Question

Two blocks of masses m and M, (M > m), are placed on a frictionless table as shown in figure. A massless spring with spring constant k is attached with the lower block. If the system is slightly displaced and released then ($ \mu $ = coefficient of friction between the two blocks)

• A. The time period of small oscillation of the two blocks is T = \( 2\pi \sqrt{\frac{M+m}{k}} \)
• B. The acceleration of the blocks is a = \( \frac{kx}{M+m} \) (x = displacement of the blocks from the mean position)
• C. The magnitude of the frictional force on the upper block is \( \frac{m\mu x}{M+m} \)
• D. The maximum amplitude of the upper block, if it does not slip, is \( \frac{\mu (M+m)g}{k} \)

Hint:

Analyze the forces acting on the blocks and apply Newton's second law to determine the acceleration and frictional force. Consider the conditions for maximum amplitude and maximum frictional force.

Answer 1

The Correct Option is A

(A) As both blocks moving together so time period = \( 2\pi \sqrt{\frac{m}{k}} \); where m = M + m T = \( 2\pi \sqrt{\frac{M+m}{k}} \) (

B) Let block is displaced by x in (+ve) direction so force on block will be in (-ve) direction F = Kx (M + m)a = -Kx a = \( \frac{-Kx}{M+m} \)

*INSTRUCTIONS TO FOLLOW*
List the four physical quantities for which options A to D in the problem about two blocks and a spring give an expression, naming each quantity together with what it belongs to but leaving out the formulas.

*DATASET EXCERPTS*
Calculated properties

reaction Ir(C2H4)2(Cp)* + O* → Ir(C2H4)2* + cyclo[CH(O)CHCHCHCH]* on Ir(211)
functional: r2SCAN+rVV10//rev-vdW-DF2
remark: the same calculation in rev-vdW-DF2 missed its lab check; only an estimate, as no saddle converged
activation energy relative to the separately adsorbed reactants: 1.28 eV

amorphous SiO2 film surface with an areal OH density of 4.1/nm², reaction O-H* + B2H6 → O-BH2* + BH3* + H2 (with further changes of bonds), A = 1.45 nm², P = 10 Pa
functional: transition-state theory on HSE06-D3(BJ)//r2SCAN+rVV10
remark: not checked against measurements; one patch of a glass that a learned potential made; other bonds change too; the slab has a lower form
Arrhenius activation energy for product desorption into the gas phase at 250 °C: 0.11 eV
log10 k_des (k_des in s⁻¹) for the gaseous product at 250 °C: 11.3

InGaZnO4 (amorphous, low density, 4.75 g/cm³), O atom (bonded to 1 In, 1 Ga and 1 Zn; 3.41 Å from the defect) at an O vacancy holding one H (charge -1; as H on metal; the missing O was bonded to 1 Ga and 2 Zn; nearest metals Ga at 1.8 Å, Zn at 2.3 Å, Zn at 2.7 Å, In at 3.1 Å and Ga at 3.8 Å)
functional: LAK on r2SCAN geometries
remark: such values missed their lab check; a learned potential made the glass; metals trap two of the electrons, and in HSE06 such forms are almost never as stable as charge +1
electric quadrupole coupling constant C_Q of the O-17 nucleus: 4.10 MHz

the gas-phase silylation RhCl(CO)2 + SiH2Cl2 → Rh(SiHCl2)(CO)2 + HCl
functional: ωB97X-D3(BJ)
S(TS) − ΣS(isolated starting reactants) at 298 K and 1 bar for step 1 of 2 on the singlet path: -178.8 J/(mol K)
zero-point vibrational energy (ZPVE) of the transition state relative to the separated reactants for singlet step 1 of 2: 4.8 kJ/mol

H-passivated Si(100)-2×1 surface made up of H–Si–Si–H dimers, band of the antisymmetric deformation of CH3 bonded to N (8 modes per cell) at the reacting site after the step Si-H* + HfCp(NMe2)3 → Si-Hf(C5H5)(NMe2)2* + HNMe2, lateral cell size 1.2 nm²
functional: DFT-PBEsol
remark: not checked against measurements; the product may have lower forms
surface-normal component of the infrared intensity per cell: 11 km/mol

aqueous species Pd(NH3)4²⁺, square planar, spin multiplicity 1
functional: ωB97M-V/SMD//B3LYP-D4 with no outer waters
q_IAO(Pd): 0.88 e
average IAO charge per NH3 ligand: 0.28 e
most positive IAO partial charge among the hydrogen atoms: 0.351 e

t-Hf0.5Zr0.5O2 (space group P42/nmc) co-doped with 3.12% La and 3.12% Al on cation sites plus 1.56% compensating V_O per O site, no applied stress, one SQS realization with cell contents Hf15Zr15LaAlO63
functional: r2SCAN+rVV10
remark: not checked against measurements; the tetragonal cell is distorted, and is tetragonal only on average
min(apc, bpc, cpc): 5.089 Å
intermediate-length cell edge in the pseudocubic setting: 5.105 Å
long-axis lattice parameter of the pseudocubic cell: 5.130 Å

Ru(0001) (clean surface), reaction CoCp(CO)2 → Co(C5H5)(CO)* + CO* (CoCp(CO)2 = dicarbonyl(cyclopentadienyl)cobalt) at a full inhibitor layer of butanethiol (bound by BuSH → C4H9S* + ½ H2; 5.7 per nm²), less one molecule per cell,, A = 1.57 nm², P = 10 Pa
functional: transition-state theory on rev-vdW-DF2//r2SCAN+rVV10
remark: not checked against measurements; from a constrained structure, not a true saddle; its electronic state is in doubt; the inhibitors move aside, over an unknown barrier; the top may be a constrained point on the way into the layer; with estimated vibrations
log10(k/s⁻¹) from the adsorbed state at 250 °C: -1.4

amorphous 4:1:1 indium-gallium-zinc oxide, O atom (bonded to 2 In and 1 Ga; 3.86 Å from the defect) at interstitial H (charge +1; as a hydroxyl; nearest metals In at 2.4 Å, In at 2.8 Å, In at 2.8 Å, In at 2.9 Å and Ga at 3.0 Å)
functional: HSE06 on r2SCAN geometries
remark: such values missed their lab check; a learned potential made the glass
electric quadrupole coupling constant C_Q of the O-17 nucleus: 5.27 MHz

rutile TiO2 with 2 Al_Ti and 1 V_O per 16-f.u. cell, lowest arrangement found, (101) film strained 50% of the way to the lattice of MoO2, space group P1
functional: r2SCAN+rVV10
remark: not checked against measurements; the rutile cell can't hold a distortion that may lower it; for one orientation of the dopants
relative contribution of O orbitals to the VB edge: 0.97
relative contribution of Ti orbitals to the CB edge: 0.94
relative contribution of O orbitals to the CB edge: 0.06

tetragonal rutile SnO2, substitutional nitrogen on the oxygen site (NO), charge state 0, 1 unpaired electron, isotropic average
functional: PBEsol (partly with r2SCAN force constants) + T-matrix and Boltzmann transport
remark: the same calculation in r2SCAN missed its lab check; leaves out scattering by the defect's spin or reorientation
concentration of defects at which the phonon thermal conductivity at 300 K falls by 10%: 2.6e+20 per cm³

gas-phase reaction AsCl2(NiPr2) → AsCl2 + NiPr2
functional: ωB97M-V//PBE0-D3(BJ)
remark: not checked against measurements
DH_298 (bond dissociation enthalpy): 244.7 kJ/mol
reaction free energy at 298 K and 1 bar: 186 kJ/mol
reaction free energy at 500 K and 1 bar: 145 kJ/mol
reaction free energy at 700 K and 1 bar: 105 kJ/mol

Calculations on SrYS2 [R-3m] with r²SCAN yield a cell volume per atom of 23.8 Å³/atom.

Experiment gives TiOCl2 (cubic) a density of 2.45 g/cm³ (powder). Calculations on titanium oxydichloride [Immm] with r2SCAN+D4 yield a density of 2.89 g/cm³ and a formation energy with respect to competing phases of 112 meV/atom.

With r²SCAN, we obtain for Li2MgIrGe [R3m] a density of 6.83 g/cm³, a cohesive energy per atom of 3.60 eV atom⁻¹ and a DOS(EF) of 0.169 per eV per atom.

Calculations on Cs9Mo6Re5O40 [P1] with r²SCAN yield a calculated bandgap energy of 3.76 eV.

Experiment gives MgH2 (P42/mnm) a density of 1.45 g/cm³. Calculations on rutile-type magnesium hydride with HSE yield a calculated minimum direct band gap of 5.78 eV, a density of 1.45 g/cm³ and a formation energy with respect to competing phases of -219 meV/atom.

Calculations on CsCuH2 [C2/c] with r²SCAN yield a net magnetization of 0.00 μB per atom.

Calculations on CaPbTi2O6 [Pmc21] with G0W0 from r2SCAN (with r2SCAN's spin-orbit coupling added) yield a calculated direct QP gap (G₀W₀+SOC) of 3.84 eV and a lowest direct bandgap relative to the fundamental bandgap (one-shot GW with spin-orbit interaction) of 0.15 eV.

Calculations on RhPS [P213] with r²SCAN yield a static k value of 18.3.

Calculations on Ti2In5C [P-3m1] with r²SCAN yield a cell volume per atom of 20.3 Å³/atom.

With r²SCAN, we obtain for PbPdF6 [R-3] a cell volume per atom of 15.4 Å³/atom.

With HSE, we obtain for BaYCuS3 [Cmcm] a calculated minimum direct band gap of 2.37 eV.

With r²SCAN, we obtain for Ni4Be3Si [Im-3m] a cell volume per atom of 9.3 Å³/atom.

Calculations on AuIn4 [P4/mcc] with r2SCAN+rVV10 yield a calculated bandgap energy of 0.00 eV.

Calculations on HgBi2Po2Te2 [R-3m] with optB88-vdW yield an E_form of -0.12 eV atom⁻¹.

Calculations on Lu2TiO5 [P-1] with r²SCAN (remark: without LO-TO splitting) yield an ω_max(Γ) of 791 cm^-1.

With GGA-PBE, we obtain for Os4Rh3B4 [Fmmm] an E_form of 0.02 eV atom⁻¹.

Calculations on NaLiY2O4 [C2] with GGA-PBEsol yield a net magnetization of 0.00 μB per atom.

Calculations on Lu3Si5 [P-62m] with r²SCAN yield a cell volume per atom of 18.1 Å³/atom.

Calculations on CsAlTiO4 [Pna21] with r²SCAN yield a cell volume per atom of 18.3 Å³/atom.

As measured, SiO2 (P3121) has a volume of 12.62 Å³/atom (diffraction). Calculations on silica [Pna21] with r2SCAN+rVV10 yield a cell volume per atom of 16.0 Å³/atom.

When SrLaAlO4 (tetragonal, I4/mmm) is measured, the electronic permittivity is 4.2 (along a, infrared reflectance). With r²SCAN, we obtain for SrLaAlO4 [I4mm] an ε∞ of 4.01, a frequency of the lowest-lying optic mode at the zone centre of 123 cm^-1, a highest Γ-point phonon frequency including LO–TO splitting of 714 cm^-1 and an average frequency ω_avg of the polar lattice vibrations of 206 cm^-1.

With Boltzmann equation in r2SCAN, with Tl's mass set to 85.5, we obtain for Tl3TmU3O12 [R-3m] (temperature: 300, mass of: Tl, mass: 85.5) an average lattice thermal conductivity at 300 K (BTE, r2SCAN) with the atomic mass of one element changed of 3.24 W/m-K, a largest eigenvalue of κ_lat (r2SCAN, phonon BTE, T = 300 K, one element's mass altered) of 3.42 W/m-K, a r2SCAN BTE phonon thermal conductivity κph in the direction of poorest heat conduction at 300 K, with one element assigned a different mass of 3.15 W/m-K, a κL,max/κL,min at 300 K (r²SCAN, BTE, mass of one element modified) of 1.08, a direction-averaged κL at 300 K without isotope scattering (r2SCAN phonon BTE, modified atomic mass for one element) of 3.24 W/m-K and a mean phonon Γ/ω at 300 K (r2SCAN BTE, atomic mass of one species altered) of 2.6 %.

With HSE06 with spin-orbit coupling, we obtain for CsLiSn2 [R-3m] an energy gap Eg from HSE06 with spin-orbit interaction of 0.00 eV, an E_inv (HSE06, negative for inverted bands) of 0.08 eV and a HSE06 topological band gap of 0.00 eV.

Measurements on CuS (P63/mmc) find a density of 4.76 g/cm³ and a cohesive energy of 670.2 kJ/mol (standard enthalpy of atomisation at 298 K). With r²SCAN, we obtain for copper monosulfide [P-6m2] a density of 4.73 g/cm³, a cohesive energy per atom of 3.71 eV atom⁻¹ and a DOS(EF) of 0.28 per eV per atom.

*TASK ANSWER*
- A: the time period of small oscillation of the two blocks
- B: the acceleration of the blocks
- C: the magnitude of the frictional force on the upper block
- D: the maximum amplitude of the upper block, if it does not slip